Metro selfies, book shopping and kulfi: Watch Rahul Gandhi’s casual Sunday in Bengaluru
‘CM sir!’ Rahul Gandhi to Karnataka CM Siddaramaiah, asking for a selfie.
@INCIndia @RahulGandhi metro ride pic.twitter.com/gXcXeAnghn
— Rohini Swamy (@Rohini_Swamy) April 8, 2018
Congress President Rahul Gandhi kept himself busy over the weekend on his two-day trip to Karnataka, ahead of next month’s Assembly elections in the state. By busy, we mean he spent the weekend interacting with locals, taking rides on the metro, clicking selfies with Karnataka Chief Minister Siddaramaiah and buying books.
On Sunday afternoon, Gandhi surprised commuters on the Namma Metro in Bengaluru by boarding the train with the chief minister and posing for selfies with them. But that was only after he took a selfie with Siddaramaiah himself while they were buying metro tokens (video above).
After that they decided to take a stroll down Church Street and walked into a book store, emerging with a selection of five books, which reportedly included Perumal Murugan’s The Goat Thief, The Art of Living by Thich Nhat Hanh and a book about Ikigai, a Japanese concept that means “a reason for being”. You can watch Gandhi purchasing the books – technically Siddaramaiah paid for the books and even got a discount – in the video below.
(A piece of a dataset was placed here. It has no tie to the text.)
11.17], [-0.0, 9.38, 11.43], [-1.5, 10.83, 11.57], [-1.51, 13.75, 11.51], [-1.5, 12.34, 12.68], [0.0, 9.25, 13.37], [0.0, 12.29, 13.7], [-1.5, 9.17, 14.4], [0.0, 15.34, 15.41], [-1.5, 10.66, 15.54], [0.0, 12.03, 15.63], [-1.5, 13.18, 15.95], [-1.5, 14.9, 16.57], [0.0, 8.9, 17.2], [-1.5, 10.05, 17.51], [0.0, 11.42, 17.61], [0.0, 14.46, 17.74], [0.0, 12.92, 18.75], [-1.5, 9.79, 19.44], [-1.5, 12.83, 19.77], [-0.0, 9.7, 20.45], [0.0, 8.29, 21.64], [-0.0, 11.21, 21.59], [-1.51, 12.66, 21.69], [-0.0, 13.78, 22.02], [-1.5, 7.74, 22.79], [-1.5, 9.47, 23.55], [-0.0, 10.65, 23.44], [-1.5, 11.96, 23.7], [-1.51, 14.98, 23.89], [-1.51, 13.41, 24.94], [-0.0, 13.42, 25.9], [3.01, 1.1, 7.25], [4.51, 0.91, 8.13], [3.0, 7.09, 9.28], [4.51, 2.36, 9.49], [3.0, 3.65, 9.71], [4.51, 4.85, 9.61], [4.51, 6.59, 10.34], [3.01, 0.54, 11.17], [4.51, 1.66, 11.43], [3.01, 3.11, 11.57], [3.01, 6.04, 11.51], [3.01, 4.63, 12.68], [4.51, 1.54, 13.37], [4.51, 4.57, 13.7], [3.01, 1.45, 14.4], [4.51, 7.62, 15.41], [3.01, 2.94, 15.54], [4.51, 4.31, 15.63], [3.01, 5.46, 15.95], [3.01, 7.18, 16.57], [4.51, 1.19, 17.2], [3.01, 2.34, 17.51], [4.51, 3.71, 17.61], [4.51, 6.74, 17.74], [4.51, 5.2, 18.75], [3.01, 2.07, 19.44], [3.01, 5.11, 19.77], [4.51, 1.99, 20.45], [4.51, 0.58, 21.65], [4.51, 3.5, 21.6], [3.01, 4.95, 21.7], [4.51, 6.06, 22.01], [3.01, 0.04, 22.79], [3.01, 1.76, 23.59], [4.51, 2.96, 23.47], [3.01, 4.27, 23.74], [3.01, 7.25, 23.87], [3.01, 5.74, 24.99], [4.52, 5.66, 25.97], [1.5, 8.82, 7.25], [3.01, 8.63, 8.13], [1.5, 14.81, 9.28], [3.01, 10.08, 9.49], [1.5, 11.37, 9.71], [3.01, 12.57, 9.61], [3.0, 14.3, 10.34], [1.5, 8.25, 11.17], [3.0, 9.38, 11.43], [1.5, 10.83, 11.57], [1.5, 13.75, 11.51], [1.5, 12.34, 12.68], [3.01, 9.25, 13.37], [3.01, 12.29, 13.7], [1.5, 9.17, 14.4], [3.01, 15.34, 15.41], [1.5, 10.66, 15.54], [3.01, 12.03, 15.63], [1.5, 13.18, 15.95], [1.5, 14.9, 16.57], [3.01, 8.9, 17.2], [1.5, 10.05, 17.51], [3.01, 11.42, 17.61], [3.01, 14.46, 17.74], [3.01, 12.92, 18.75], [1.5, 9.79, 19.44], [1.5, 12.83, 19.77], [3.01, 9.7, 20.45], [3.01, 8.29, 21.64], [3.01, 11.22, 21.59], [1.5, 12.66, 21.69], [3.01, 13.78, 22.02], [1.5, 7.74, 22.79], [1.5, 9.47, 23.55], [3.01, 10.65, 23.45], [1.5, 11.96, 23.7], [1.51, 14.98, 23.89], [1.5, 13.4, 24.94], [3.0, 13.3, 25.91], [3.07, 11.99, 53.16], [-2.94, 15.42, 51.36], [0.07, 13.72, 51.41], [3.06, 11.98, 49.57], [0.06, 13.7, 47.79], [-2.94, 15.42, 46.0], [3.07, 11.98, 46.0], [0.07, 13.7, 44.2], [3.07, 11.99, 42.42], [-2.94, 15.42, 40.63], [0.06, 13.71, 40.63], [3.07, 11.99, 38.83], [0.06, 13.7, 37.05], [-2.94, 15.42, 35.26], [3.07, 11.98, 35.26], [0.07, 13.7, 33.46], [3.08, 11.97, 31.72], [0.07, 0.04, 30.01], [0.08, 13.67, 30.07], [3.11, 12.03, 28.14], [0.07, 6.84, 53.16], [0.07, 10.27, 51.36], [3.08, 8.57, 51.41], [0.05, 6.84, 49.57], [3.07, 8.56, 47.79], [0.07, 10.27, 46.0], [0.07, 6.84, 46.0], [3.07, 8.56, 44.2], [0.06, 6.84, 42.42], [0.06, 10.27, 40.63], [3.07, 8.56, 40.63], [0.06, 6.84, 38.83], [3.07, 8.56, 37.05], [0.07, 10.27, 35.26], [0.07, 6.84, 35.26], [3.07, 8.56, 33.46], [0.07, 6.68, 31.54], [0.08, 10.24, 29.89], [3.08, 8.51, 29.88], [0.02, 6.99, 27.91], [3.07, 1.7, 53.16], [3.07, 5.13, 51.36], [0.07, 3.43, 51.41], [3.06, 1.69, 49.57], [0.06, 3.41, 47.79], [3.07, 5.13, 46.0], [3.07, 1.69, 46.0], [0.07, 3.41, 44.2], [3.07, 1.7, 42.42], [3.07, 5.13, 40.63], [0.06, 3.42, 40.63], [3.07, 1.7, 38.83], [0.06, 3.41, 37.05], [3.07, 5.13, 35.26], [3.07, 1.69, 35.26], [0.07, 3.41, 33.46], [3.07, 1.99, 31.38], [3.04, 4.95, 28.4], [0.05, 3.49, 29.86], [3.1, 0.3, 27.22]], "largest_force_eV_per_A": 0.032}, "notes_on_the_results": {"warnings": ["The slab of Ga₄GeO₈ carries a field, by which its levels are put 0.26 eV lower at the interface than in its middle. The values are less sure for that.", "In r²SCAN's narrower gaps the two crystals' bands overlap, so charge that passes between them may make the offsets too small.", "The joined cell has rearranged, moving an atom of K in K₃Sb by 1.6 Å, and another search could end elsewhere."]}, "run_times": ["structure search with the learned potential PET-MAD and D3 (216 atoms): 738 s on 16 vCPUs (AMD EPYC).", "r²SCAN+rVV10 potentials and edges of a bulk crystal in our DFT code, 2 runs (8 to 13 atoms): 6 to 10 s each on 16 vCPUs (AMD EPYC, Intel Xeon).", "HSE06 band edges of a bulk crystal in our DFT code, 2 runs (8 to 13 atoms): 13 to 23 s each on 16 vCPUs (Intel Xeon).", "r²SCAN+rVV10 relaxation of a slab in our DFT code, 3 runs (60 to 216 atoms): 125 to 1,888 s each on 16 vCPUs (Intel Xeon).", "r²SCAN+rVV10 single point of a slab in our DFT code, 3 runs (60 to 216 atoms): 77 to 550 s each on 16 vCPUs (Intel Xeon)."]}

Soon after, both Congress leaders headed out for lunch to Koshy’s, a popular joint in Bengaluru, and for some road-side kulfi.
Here pic.twitter.com/TznZmKkbu9
— Nagarjun Dwarakanath (@nagarjund) April 8, 2018
Earlier in the day Gandhi interacted with safai karamcharis and promised abolition of contractual employment for safai karamcharis all over India if his party came to power in the 2019 Lok Sabha polls.
The Karnataka unit of the Bharatiya Janata Party couldn’t, however, resist taking a dig at Gandhi’s activities over the weekend on Twitter.
Taking selfies at Metro ticket counter - things rich kids do in their rare encounter with a commoners life! pic.twitter.com/9W6LuGgQTn
— BJP Karnataka (@BJP4Karnataka) April 8, 2018
The Congress and BJP are both campaigning hard in poll-bound Karnataka, which is one of the three states in India that the Congress still governs.